Ok this might be a challenging one.
I've got an old CGA CRT monitor I'm trying to repair. It's definitely not worth it, but I've gone too far to give up now. I've replaced every electrolytic capacitor and trimpot in the thing (I trimmed them to try and match the ones they replaced)

Schematic is attached, but it has some mistakes, wrong designaters and connections which don't exist. It also doesn't show the actual IC and diode part numbers, so I'll copy those in later, I'm just going to give the CRT some time to discharge before I disassemble it again.
I'm getting a raster and vertical, brightness and contrast adjustments all work. The voltage rails out of the PSU are correct (except for white wire P, that's 0V but maybe it's meant to be?) and +5V and +15V on the main board are correct. The vertical and horizontal widths also change if I plug a PC in. There's a switch on the front which lets you change the background between black (blue if contrast is turned up) and amber and green, that all works.
But,
I'm not getting any text displaying at all... I'm not sure what fault causes that? maybe it's really out of focus? Or a sync issue?
The last component that I know is faulty is ZD401, the corrosion had got into it and was measuring ~0.2V in each direction, some of the regular diodes had failed the same way. Except, I'm not sure what the function of ZD401 is or what its value should be? Is it just to protect the input to IC400? I've placed in a 5.1V one for the moment, I think the horizontal width changed after I did that. Unfortunately I don't understand the function of the circuit its in.
No PC plugged in:

PC plugged in (horizontal and vertical width adjusts and colour changes when on blue / black setting):

This pattern isn't a camera artifact, might be a sync issue?

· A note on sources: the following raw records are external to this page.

When rhombohedral dichromium triselenide is calculated with DFT (r2SCAN), the largest local magnetic moment (spin contribution) is 3.237 μB. When it is measured, the ordered moment is 2.6 μB (for Cr, 6.5 K, quoted from the magnetic structure study of Adachi et al.). We ran LDA (VWN) on CdCl2-type NiCl2 in R-3m (-1% biaxial strain in the (0001) plane) and found that its largest local magnetic moment (spin contribution) is 1.410 μB. Experiment gives unstrained NiCl2 (CdCl2 type, R-3m) an ordered moment of 2.11 μB (for Ni). We ran DFT (r2SCAN) on SrTlMnO4 in P212121 and found that its largest local magnetic moment (spin contribution) is 1.730 μB. When Mn2SSe in C2/m (uniaxial strain ∥ [001]: +1.6%) is calculated with DFT-PBEsol, the largest local magnetic moment (spin contribution) is 4.056 μB, the E_strain is 1.298 meV per atom and the uniaxial stress (tension positive) is 1.592 GPa.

First-principles data

## cubic Sc-Hf-Ru-Pt compound ScHfRuPt (F-43m, No. 216), fixed ScHfRuCo cell
PBEsol results
density of states within about 0.2 eV of the Fermi energy: 0.683 states/eV per atom
average Fermi velocity: 4.771 10⁵ m/s
intraband plasma frequency ωp (isotropic average): 5.564 eV
ρ × λ (directional average): 9.225 10⁻¹⁶ Ω m²

## monoclinic K2GaBiO4 (potassium gallium bismuth oxide) (P2/m, No. 10)
MACE-MPA-0 (machine-learned potential) results
lowest Γ-point phonon frequency excluding acoustic modes (imaginary reported as negative): -139.3 cm-1

## rhombohedral LuNiF6 (lutetium nickel fluoride) (R-3, No. 148)
PET-OMat-S (machine-learned potential) results
bulk modulus B: 17 GPa

## MgO (P42/mnm)
HISS results
calculated energy gap: 6.1 eV
measured: MgO (rock-salt, Fm-3m): band gap 7.8 eV (approximate)

## rhombohedral AlGa4N2Sb3 (R3m, No. 160)
PBEsol results
volume per atom: 21 A^3/atom

## tetragonal Ta-Rh-Al compound TaRh2Al3 (P4mm, No. 99)
HSE06 results
calculated energy gap: 0.0 eV

## trigonal MgZn2F6 (magnesium zinc fluoride) (P-31m, No. 162), at a pressure of 8 GPa
HSE06 results
calculated lowest direct band-gap energy E_dir: 7.679 eV

## orthorhombic Cr-Rh compound CrRh5 (Cmmm, No. 65)
r²SCAN results
lowest Γ-point phonon frequency excluding acoustic modes (imaginary reported as negative): 140.6 cm-1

Simulation summary

LuNi in No. 63, (111) facet, spin-paired calculation | DFT (r2SCAN) | workfunction 3.60 eV
F2LaLuO2 in No. 4 | hybrid DFT (HSE06) | formation energy per atom -3.95 eV atom⁻¹
BeBrH in No. 14 | r2SCAN+rVV10 | formation energy per atom -0.61 eV atom⁻¹
LiSbO3 in R-3 | optB86b-vdW | V/N 11.5 Å^3/atom; vs experiment: LiSbO3 (Pnna): volume 10.78 Å³/atom (diffraction)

compound, space group, experiment, functional, atomic volume [Å³ per atom]
intermetallic ZnGa, C2/m, -, r2SCAN meta-GGA, 16.3
Fe7Al4Ge6, Im-3m, -, r2SCAN meta-GGA, 13.4
Li4Mn3Fe3Te2O16, Cm, -, r²SCAN+U, 10.7
Ca2FeO3Br, P4/nmm, -, r²SCAN+U+rVV10, 15.4
lanthanum rhodium arsenide La3Rh4As4, Immm, -, r2SCAN meta-GGA, 20.2
sodium silver magnesium fluoride NaAgMgF4, Imma, -, r2SCAN meta-GGA, 13.8
intermetallic PrPdSn, Pnma, volume 23.26 Å³/atom (diffraction), r2SCAN meta-GGA, 23.9
1T-Gd2CBr2, -, -, r²SCAN+rVV10, 24.4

Computed values

Calculations on ZrMnP2S [Pbcm, No. 57] with r2SCAN+rVV10 yield a density ρ of 4.63 g cm⁻³, an E_compound − E_competing phases of 231 meV per atom, a crystal binding energy relative to isolated atoms of 4.83 eV per atom and a Fermi-level density of states of 0.20 per eV per atom.
Calculations on Y2RuO6 [P212121, No. 19] with r2SCAN yield a density ρ of 5.40 g cm⁻³, an E_compound − E_competing phases of 39 meV per atom and a crystal binding energy relative to isolated atoms of 6.10 eV per atom.
With r2SCAN, we obtain for Ca2La3RuPb3 [P63/mcm, No. 193] a density ρ of 7.28 g cm⁻³, an E_compound − E_competing phases of 45 meV per atom, a crystal binding energy relative to isolated atoms of 4.07 eV per atom and a Fermi-level density of states of 0.54 per eV per atom.
Calculations on BaNiAlSi2 [P3m1, No. 156] with r2SCAN yield a density ρ of 4.42 g cm⁻³, an E_compound − E_competing phases of 182 meV per atom, a crystal binding energy relative to isolated atoms of 4.29 eV per atom and a Fermi-level density of states of 0.61 per eV per atom.
With r2SCAN+U, we obtain for Ba3Mn2IrO9 [R-3m, No. 166] a density ρ of 7.07 g cm⁻³ and an E_compound − E_competing phases of 25 meV per atom.
With r2SCAN, we obtain for CuSi3 [R-3m, No. 166] a density ρ of 3.45 g cm⁻³, an E_compound − E_competing phases of 184 meV per atom, a crystal binding energy relative to isolated atoms of 4.32 eV per atom and a Fermi-level density of states of 0.18 per eV per atom.
Calculations on NiW2O6 [Pbcn] with r2SCAN+U yield a density ρ of 8.74 g cm⁻³ and an E_compound − E_competing phases of 41 meV per atom.
Calculations on HfNi4As4 [P21/m, No. 11] with r2SCAN+rVV10 yield a density ρ of 9.05 g cm⁻³, an E_compound − E_competing phases of 118 meV per atom, a crystal binding energy relative to isolated atoms of 4.69 eV per atom and a Fermi-level density of states of 0.46 per eV per atom.
With r2SCAN+rVV10, we obtain for Y2NiSnSe6 [P21/c, No. 14] a density ρ of 5.98 g cm⁻³, an E_compound − E_competing phases of 73 meV per atom and a crystal binding energy relative to isolated atoms of 4.56 eV per atom.
With r2SCAN, we obtain for SrMgIn2O5 [P21/m, No. 11] a density ρ of 6.02 g cm⁻³, an E_compound − E_competing phases of 85 meV per atom and a crystal binding energy relative to isolated atoms of 4.82 eV per atom.
With r2SCAN+rVV10, we obtain for Co3In2P4 [I4/mmm, No. 139] a density ρ of 6.81 g cm⁻³, an E_compound − E_competing phases of 342 meV per atom, a crystal binding energy relative to isolated atoms of 3.92 eV per atom and a Fermi-level density of states of 0.43 per eV per atom.
With r2SCAN, we obtain for FePd6AlB [P4/n, No. 85] a density ρ of 9.66 g cm⁻³, an E_compound − E_competing phases of 51 meV per atom, a crystal binding energy relative to isolated atoms of 4.72 eV per atom and a Fermi-level density of states of 0.35 per eV per atom.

Computed values

Task: estimate the LDA result for Ag4ScKO4 [No. 119] (at p = 10 GPa) (remark: doubtful).
Answer: hole conductivity effective mass (directional harmonic mean) 1.532 m0

Q: What does PBE+D3(BJ) give for InGaSeTe [R3m] (-1.2% biaxial strain in the (0001) plane) (remark: without LO-TO splitting)?
A: The maximum zone-center phonon frequency (no LO-TO splitting) is 254 1/cm.

Task: estimate the HSE06@PBE result for PbCdSe2 [R3m] (at 4 GPa).
Answer: calculated electronic band gap 1.1 eV

Q: What does MACE-MPA-0 (machine-learned potential) give for CdBaPF [No. 129] ((001) biaxial strain, ε = +3%)?
A: The total energy per atom referenced to zero strain is 9.907 meV/atom and the half-trace of the in-plane stress tensor (compression negative) is 2.161 GPa.

Task: estimate the r²SCAN result for SnHfSi2O8 [Cmmm] (on the lattice of SnGeSi2O8).
Answer: lowest zone-centre optic mode frequency (negative when imaginary) -29.67 1/cm

Task: estimate the PBEsol result for LuYO3 [No. 167].
Answer: hole conductivity effective mass (directional harmonic mean) 0.855 m0

Q: What does MACE-MPA-0 (machine-learned potential) give for ordered SnZr0.5Ti0.5O3 [No. 99] (remark: without LO-TO splitting)?
A: The maximum zone-center phonon frequency (no LO-TO splitting) is 872 1/cm.

Task: estimate the rSCAN result for PbSc2ZrO6 [R32] (remark: doubtful: it includes the strain energy of another functional's geometry).
Answer: E_form -3.1 eV/atom

Task: estimate the revTPSS result for WSe3 [No. 221].
Answer: electronic DOS in a window of about ±0.2 eV centered on the Fermi energy 0.735 states/eV per atom

Task: estimate the PET-OMat-S (machine-learned potential) result for SnSi3CGe3 [Cm] (+0.5% biaxial strain in the (100) plane).
Answer: volume 20 Å^3/atom

Q: What does PBE give for ordered Hf0.2Ti0.8N [No. 71]?
A: The calculated electronic band gap is 0.0 eV.

Q: What does SevenNet-0 (machine-learned potential) give for ordered Sc0.5Al0.5N [No. 166]?
A: The incompressibility is 272 GPa.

{"compound": "InGaPSb", "space_group": "R3m", "system": "+2.4% uniaxial strain along [0001]", "method": "r²SCAN", "remark": "without LO-TO splitting", "highest optical phonon frequency at Γ [cm-1]": 308}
Computed values

r2SCAN predicts that wurtzite AlN with 16.7% Ca and 16.7% Si on the cation sublattice ((0001) film, biaxial strain ε = +1%, one Al32Ca8Si8N48 quasirandom cell, no domain walls) (remark: not checked against measurements) has a piezoelectric constant e33 of 1.13 C/m², a piezoelectric constant e31 of -0.47 C/m², a piezoelectric constant e15 of -0.26 C/m² and a piezoelectric constant e31,f of a clamped film of -0.87 C/m². HSE06 on r2SCAN geometries predicts that a Zn atom (neighbours O at 2.03, 2.06, 2.10, 2.13 and 2.22 Å; H at 1.83 Å; nearest metal Ga at 2.86 Å; 1.83 Å from the defect) at interstitial H (charge 0; as H on metal; nearest metals Zn at 1.7 Å, Zn at 1.8 Å, Ga at 2.9 Å, Zn at 3.4 Å and Zn at 3.5 Å) in amorphous InGaZnO4 (cooled at 3 K/ps) (remark: a learned potential made the glass; this form is never the stable one in HSE06) has a net s spin on the atom (in its PAW sphere) of -0.008 electrons, a net p spin on the atom (in its PAW sphere) of -0.002 electrons and a net d spin on the atom (in its PAW sphere) of 0.052 electrons. rev-vdW-DF2//r2SCAN+rVV10 predicts that the reaction aniline → NHPh* + H* (by N-H scission) on bare Ta(110) (1.23 nm² cell) (remark: not checked against measurements) has a reaction energy (from the separated reactants to the adsorbed products, with the surface annealed) of -4.36 eV. r2SCAN+rVV10 gives the etch step *NbO + *F → NbOF(g) (the Nb is an adatom, and takes F from the terrace) on Nb(110) with 3.3 F/nm² on the terrace (lateral cell area of 1.23 nm²) a Bader charge of the reacting F atom at the transition state of -0.82 e. r2SCAN ΔSCF on HSE06 geometries gives an O atom (bonded to 1 Al at 1.81 Å and 4 Hf at 2.06 to 2.71 Å; 2.3 Å from the defect's centre; 0.5 Å into the amorphous HfO2 from the interface) at an O vacancy (charge -1; spin moment 1 μB; 1.7 Å into the amorphous HfO2 from the interface) in a stack of amorphous HfO2 film on amorphous Al2O3 (remark: atoms' shifts narrowly missed their lab check; one small model of the interface; the mean of any spin-split line; includes a wider rearrangement of the stack) a core-level O 1s binding-energy shift (relative to the same atom without the defect) of -0.22 eV. ωB97M-V/SMD//B3LYP-D4 predicts that the first transition state in the aqueous cleavage of the W-O bond of WO2(OH)-OWO2OH (a cluster model of WO3) by H2O2 (keeping its O-O bond) (3 further explicit waters, etchant at 1 mol/L, a path on which the metal first binds the new group; at this point: W-O forms) has a W-O Wiberg bond order (bond to the leaving group) of 0.55, an intrinsic atomic orbital charge on the central W of 2.11 e and an intrinsic atomic orbital charge on the leaving O of -0.83 e. a collision-limit estimate on PBE0-D3(BJ) with Lindemann falloff gives the gas-phase reaction CF3CHO → CF3 + HCO (remark: not checked against measurements) a log10 of an upper bound on the rate constant in s⁻¹ (300 °C, in 100 Pa of N2) of -12.6. RPBE on rescaled r2SCAN geometries predicts that O trapped at a vacancy of Co in CoSi [P213] (O next to 2 Si and 1 Co, including the vacancy's formation, O taken from H2O with release of H2, removed Co referred to the pure element) (remark: not checked against measurements) has a solution energy (without zero-point energy) of 3.61 eV and a solution energy (with zero-point energy from r2SCAN) of 3.41 eV.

According to HSE, the Ga_{Si}–H_{i} complex in quartz (silicon(IV) oxide) (space group #154) (+1 charge state, S = 1/2, symmetry close to C1) (remark: HSE06, which gave the structure, may spread the hole too far) has a N↑ − N↓ summed over all Ga atoms of -0.01 electrons, a N↑ − N↓ summed over all H atoms of 0.00 electrons, a N↑ − N↓ summed over all O atoms of 1.02 electrons and a N↑ − N↓ summed over all Si atoms of -0.02 electrons.
At the r²SCAN on HSE06 geometries level, B on Si's site next to S on Si's site in diamond cubic Si (space group Fd-3m) (charge 0, spin 1/2, about C3v symmetry) (remark: probably depends on the cell's size) shows a N↑ − N↓ summed over all B atoms of 0.28 electrons, a N↑ − N↓ summed over all S atoms of 0.02 electrons and a N↑ − N↓ summed over all Si atoms of 0.69 electrons.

First-principles data

Sr2HgOsO6 in No. 146 by DFT-HSE06 → calculated band gap 1.39 eV
K2NaHgF6 in No. 14 by DFT-r2SCAN → other spins edge below the valence band top 0.23 eV, other spins edge above the conduction band bottom 3.96 eV
Ca2CoAlO5 in No. 1 by DFT-HSE06 → sizes of the largest moments within atomic spheres (Co) 2.98 μB, sizes of the largest moments within atomic spheres (O) 0.15 μB
Au6Zn8Sn in R-3 by DFT-r2SCAN → elastic constant (C15) -6.2 GPa
Cs2OsO2F4 in I4/mmm by DFT-HSE06 → calculated band gap 3.16 eV
BaPtAg in No. 187 by DFT-r2SCAN → bulk modulus 57 GPa
Mg3NiAg2In3 in P-62m by DFT-r2SCAN → mean Bader charge (Mg) 1.55 e, mean Bader charge (Ni) -0.85 e, mean Bader charge (Ag) -1.37 e, mean Bader charge (In) -0.36 e
Tl2PaI2Cl4 in C2/m by r2SCAN+rVV10 → distance to the next valence band of its spin 1.94 eV, distance to the valence top of the other spin 1.96 eV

compound  space group  system  theory  remark  result
Ag3 Ta1 Zn2  No. 123  -  GGA-PBEsol  without LO-TO splitting  highest-frequency Γ mode without LO–TO splitting 184 cm⁻¹
Mg2 Se1 Te1  No. 123  -  GGA-PBEsol  doubtful  orientationally averaged electronic relative permittivity εr,∞ 7.934; directionally averaged long-wavelength refractive index 2.817
Mg2S3O  P21  -  DFT-LDA  doubtful: it includes the strain energy of another functional's geometry  enthalpy of mixing ΔH_mix from the Pa-3 end members MgO2 and MgS2 41.06 meV atom⁻¹
Mo3 Ta2 V1  No. 123  -  r2SCAN meta-GGA  -  cell volume per atom 16 A^3/atom
Cu1 Mg1 Zr4  No. 123  -  r2SCAN meta-GGA  -  phonon contribution to the basal-plane electrical resistivity at 300 K 52.77 uOhm cm; 300 K lattice-scattering resistivity along c 128.6 uOhm cm; electron-phonon interaction constant lambda 0.476; mean free path le of conduction electrons at 300 K 3.846 nm
Al2 As2 In1 P1  No. 119  under 1 GPa  GGA-PBEsol  -  lowest q = 0 optical phonon frequency ν_opt (minus sign if imaginary) 60.71 cm⁻¹; Tr(κL)/3 at 300 K 16.67 W/mK; κL (⊥ c, 300 K) 19.45 W/mK; lattice thermal conductivity (κxx + κyy + κzz)/3 at 300 K with one isotope per element 16.70 W/mK
Fr1 I6 In1 Lu1 Rb1  No. 216  -  r2SCAN meta-GGA  -  heat of formation -1.6 eV/atom
Mg1 N2 Ti3  No. 194  -  PET-MAD-S 1.6 (machine-learned potential)  -  second-order elastic constant C44 67.52 GPa; isotropic Poisson ratio (VRH) 0.252; vL (polycrystal) 7.778 km s⁻¹; transverse elastic wave velocity in the polycrystal 4.479 km s⁻¹; Debye temperature ΘD from the average sound velocity 633.8 K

Simulation summary

formula, space group, case, method, remark, common logarithm of the permeability coefficient in atoms per metre per second at 100 °C, common logarithm of the permeability coefficient in atoms per metre per second at 400 °C, common logarithm of the permeability coefficient in atoms per metre per second at 800 °C
WC (tungsten carbide), "P-6m2, hexagonal", "O diffusing interstitially, in the fastest direction, along [001], under 1 bar each of H2O and H2, as if the solution stayed dilute and no compound formed", PBEsol + harmonic transition-state theory on rescaled r2SCAN geometries and vibrations, not checked against measurements; a lower path may have been missed, -78.6, -34.3, -13.7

First-principles data

ordered Sn$_{0.5}$Si$_{3.5}$GeC$_3$ (Pm), neutral carbon monovacancy (site 5 of 6), 32-atom cell, from the pure elements by DFT (r2SCAN) → ΔE$_f$ 2.17 eV
Fe3Sn (P63/mmc), (0001) surface, 4.3 Å film by DFT (PBEsol) → net magnetization 1.81 Bohr magnetons per atom
ordered Hf$_{0.75}$Zr$_{0.25}$O$_2$ (I$\bar{4}$2m) by HSE06@PBE → calculated band gap 6.39 eV
MgZn2S2Se (P3m1), neutral Mg vacancy, 24-atom cell by DFT (PBE) (remark: doubtful: the moment doesn't fit the electron count, so bands are partly filled on this k-mesh) → total magnetic moment per cell 1.442 μ_B, maximum local spin moment 0.188 μ_B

Computed values

Pt3Ga, (101) thin film, ≈9 Å thick, Pt → Co substitution at the outermost Pt sites by EV93 -> work function 4.21 eV
Ti3Ir2Pt (space group P4/mmm), (110) surface, 8.1 Å film by r²SCAN -> work function 4.27 eV
Sc2VC2 (space group C2/c, no. 15), (110) slab, 9.1 Å slab by WC -> work function 1.71 eV
MoNi2, (001) thin film, approximately 11 Å thick by SG4 -> work function 4.16 eV
Ni6Zn2N, (111) thin film, around 12 Å in thickness, indices relative to the ordered structure's axes, outermost Ni exchanged for Cu by PBEsol -> work function 4.98 eV
VB2, (10-11) thin film, ≈8 Å thick, V → Ti substitution at the outermost V sites by r²SCAN -> work function 4.36 eV
Rb, (001) film, about 11 Å thick, with In for the outermost Rb by HSE06 (remark: doubtful: this k-mesh is coarse for a metal) -> work function 2.06 eV
YNi2CuGa4 (space group R-3m, no. 166), (11-20) slab, 8.1 Å slab by PBEsol -> work function 4.30 eV
IrAuSn4 (space group P4/mmm, no. 123), (101) slab, 15.0 Å slab by PBEsol -> work function 4.19 eV
SnTe3 (space group P4/mmm, no. 123), (110) slab, 15.7 Å slab by MS-PBEl (remark: doubtful) -> work function 4.47 eV
TaMoSi2C4 (space group P3m1, no. 156), (11-20) slab, 6.3 Å slab by r²SCAN -> work function 4.46 eV
Sc2ZnAl3 (space group P63/mmc), (10-10) surface, 4.6 Å film by SG4 -> work function 3.60 eV
InAl2C (space group P6_3/mmc, no. 194), (10-10) slab, 8.1 Å slab by PBEsol -> work function 3.78 eV
Mn2TiS4 (space group C2/m, no. 12), (010) slab, 8.2 Å slab by BEEF-vdW -> work function 5.21 eV
Sc3Pd2Zn, (110) thin film, ≈9 Å thick, Pd → Ni substitution at the outermost Pd sites by PBEsol -> work function 3.56 eV
Ni8ZnSi2 (space group Immm, no. 71), (001) slab, 15.8 Å slab by r²SCAN -> work function 5.01 eV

DFT results

* YRu4Al8 in I4/mmm, in the YFe4Al8 lattice: RPBE DOS near EF (about ±0.4 eV) 0.659 states/eV per atom
* GeHf2N4 in R3m: DFT-PBEsol (remark: doubtful) average high-frequency dielectric constant 9.831, polarization-averaged long-wavelength refractive index 3.135
* CoNi3Si8 in Cmmm, biaxially strained by +2% in the (001) plane: MACE-MPA-0 (machine-learned potential) energy relative to the unstrained structure 8.018 meV atom⁻¹, mean in-plane normal stress in the tension-positive convention 4.577 GPa
* barium hexafluoroplumbate (BaPbF6) in R-3m: DFT-HSE06 calculated lowest direct bandgap 5.030 eV
* WTiMo2S8 in Pm: rev-vdW-DF2 DOS near EF (about ±0.4 eV) 0.419 states/eV per atom
* 1T-SnSe2 in P-3m1, +3% shear strain between [1-100] and [11-20]: MACE-MPA-0+D3(BJ) (machine-learned potential) softest optical mode frequency at q = 0 (negative if unstable) 116.7 cm-1
* Pb2SSe in P4/mmm, +2% uniaxial strain along [001]: MACE-MPA-0 (machine-learned potential) energy relative to the unstrained structure 3.305 meV atom⁻¹, uniaxial stress σ (positive in tension) 1.766 GPa
* MnZn in Pm-3m: DFT-HSE06 net magnetic moment μ 1.9 μB per atom
* B2CSe in P3m1: rev-vdW-DF2 formation energy from the elements 0.3 eV per atom
* BaY2MnO5 in Immm, ε_[100] = +1.6%, uniaxial: DFT-PBEsol cell volume per atom 14 Å³ per atom
* Ga6P4SbAs in Pm: GFN1-xTB (tight binding) softest optical mode frequency at q = 0 (negative if unstable) 35.19 cm-1
* RuMo2Si6 in P-3m1: DFT-r2SCAN cell parameter a 3.660 Å, length of lattice vector c 11.88 Å, density 5.563 g/cm3, mean distance to the closest neighbouring atom 2.458 Å, minimum distance from Ru to its nearest neighbors 2.431 Å, distance from Ru to its farthest first-shell neighbor 2.438 Å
[r2SCAN+rVV10] BaY2Te4 in Pnma, no. 62: Fröhlich coupling α of the electrons = 1.20, binding of the electrons' large polaron = 25.7 meV, Fröhlich coupling α of the holes = 1.38, binding of the holes' large polaron = 30.5 meV, mean energy of the longitudinal polar phonons = 21 meV, static permittivity behind the polarons = 15.1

First-principles data

Compound & Symmetry & Method & Average volume per atom [A^3/atom] \\
\hline
triclinic PtGeBr$_4$ & P$\bar{1}$, No. 2 & r2SCAN+rVV10 & 31.3 \\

AlCrO₃ [#161], temperature: 600
functional: Boltzmann equation in r²SCAN+U
remark: without scattering by spins
r2SCAN+U direction-averaged lattice thermal conductivity κ_L at 600 K: 13.7 W/m·K
smallest principal value of the lattice thermal conductivity tensor at 600 K from the Boltzmann transport equation with r²SCAN+U: 13.25 W/m·K
ratio of maximum to minimum directional lattice thermal conductivity at 600 K from the Boltzmann transport equation with r2SCAN+U: 1.10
Simulation summary

* c-indium sesquioxide, Zn atom occupying an In lattice site (Zn_In), charge +1, spin 1, on the In site with 6 O at a mean 2.19 Å, about C2 symmetry, nucleus: In with 6 O at 2.11 to 2.25 Å, 4.36 Å from the atom with the most spin, mean of 2 alike: PBEsol on HSE06 geometries (remark: a lower, rearranged state exists; the isotropic part lacks core polarization) Fermi contact hyperfine parameter a of ¹¹⁵In -17.5 MHz, ¹¹⁵In dipolar hyperfine coupling T (A∥ = A_iso + 2T) 0.54 MHz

Simulation summary

formula	space group	method	result
orthorhombic GeS	Pnma	r2SCAN+rVV10	electron mass (along a) 0.15 m_e; electron mass (along c) 0.76 m_e; electron mass (along b) 0.95 m_e
Tl$_2$MgNpS$_4$	#10	r2SCAN+rVV10	electron mass (along b) 2.5 m_e; electron mass (along a) 4.0 m_e
C$_{14}$H$_{11}$Br$_2$Cu$_2$N$_5$	#2	r2SCAN+rVV10	electron mass (at 11° from b) 3.0 m_e; electron mass (at 11° from the normal to the bc plane) 5.1 m_e
RbNaTiO3	C2/c	r2SCAN	electron mass (at 6° from the normal to the ab plane) 1.3 m_e; electron mass (at 6° from a) 2.4 m_e; electron mass (along b) 8.6 m_e
C$_8$H$_{12}$MgN$_2$O$_8$	#14	r2SCAN+rVV10	electron mass (along b) 3.1 m_e; electron mass (at 4° from c) 4.0 m_e; electron mass (at 4° from the normal to the bc plane) 23 m_e
Pb$_3$CdCl$_8$	#21	r2SCAN+rVV10	electron mass (along c) 0.33 m_e; electron mass (along a) 0.35 m_e; electron mass (along b) 1.9 m_e
TlHg$_2$AlBr$_4$	#1	r2SCAN+rVV10	electron mass (at 10° from [1−10]) 0.36 m_e; electron mass (at 23° from [111]) 1.2 m_e; electron mass (at 16° from [11−1]) 1.9 m_e
TmBiCl$_6$	#5	r2SCAN+rVV10	electron mass (along b) 3.5 m_e; electron mass (along a) 4.0 m_e; electron mass (normal to the ab plane) 17 m_e
LiBaSbSe$_3$	#55	r2SCAN+rVV10	electron mass (along c) 0.35 m_e; electron mass (along b) 0.39 m_e; electron mass (along a) 1.7 m_e
LaAcNb2O8	I-4	r2SCAN	electron mass (in the ab plane) 3.1 m_e; electron mass (along c) 9.0 m_e
SrNi2V2O8	R-3	r2SCAN+U	electron mass (in the ab plane) 4.2 m_e; electron mass (along c) 24 m_e
Rb$_2$MnNp$_2$S$_6$	#12	r2SCAN+rVV10	electron mass (along a) 18 m_e; electron mass (along b) 21 m_e
MgAl2Se4	I-42m	r2SCAN+rVV10	electron mass (in the ab plane) 0.23 m_e; electron mass (along c) 0.26 m_e
CaSn(PO$_4$)$_2$	#15	r2SCAN	electron mass (along b) 0.53 m_e; electron mass (at 8° from c) 0.81 m_e; electron mass (at 8° from the normal to the bc plane) 0.89 m_e
manganese trifluoride	#14	r2SCAN+U	electron mass (along b) 1.4 m_e; electron mass (at 3° from [10−1]) 4.2 m_e; electron mass (at 23° from the normal to the bc plane) 4.6 m_e
erbium(III) chloride	#12	r2SCAN+rVV10	electron mass (along b) 0.98 m_e; electron mass (at 23° from the normal to the bc plane) 1.2 m_e; electron mass (at 23° from c) 1.9 m_e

Switched to the green background mode:

Faulty diodes, you can see they have faded from their normal orange colour, the leads were super corroded too:

Bonus question, is this a standard 1uF, 160V electrolytic? It's end cap is epoxied and it's massive, they used other 1uF/160V caps which are much smaller. Maybe it's unpolarised? But the case marking looks like it is polarised:


Any ideas? I'll update with photos of the mainboard and IC part numbers soon.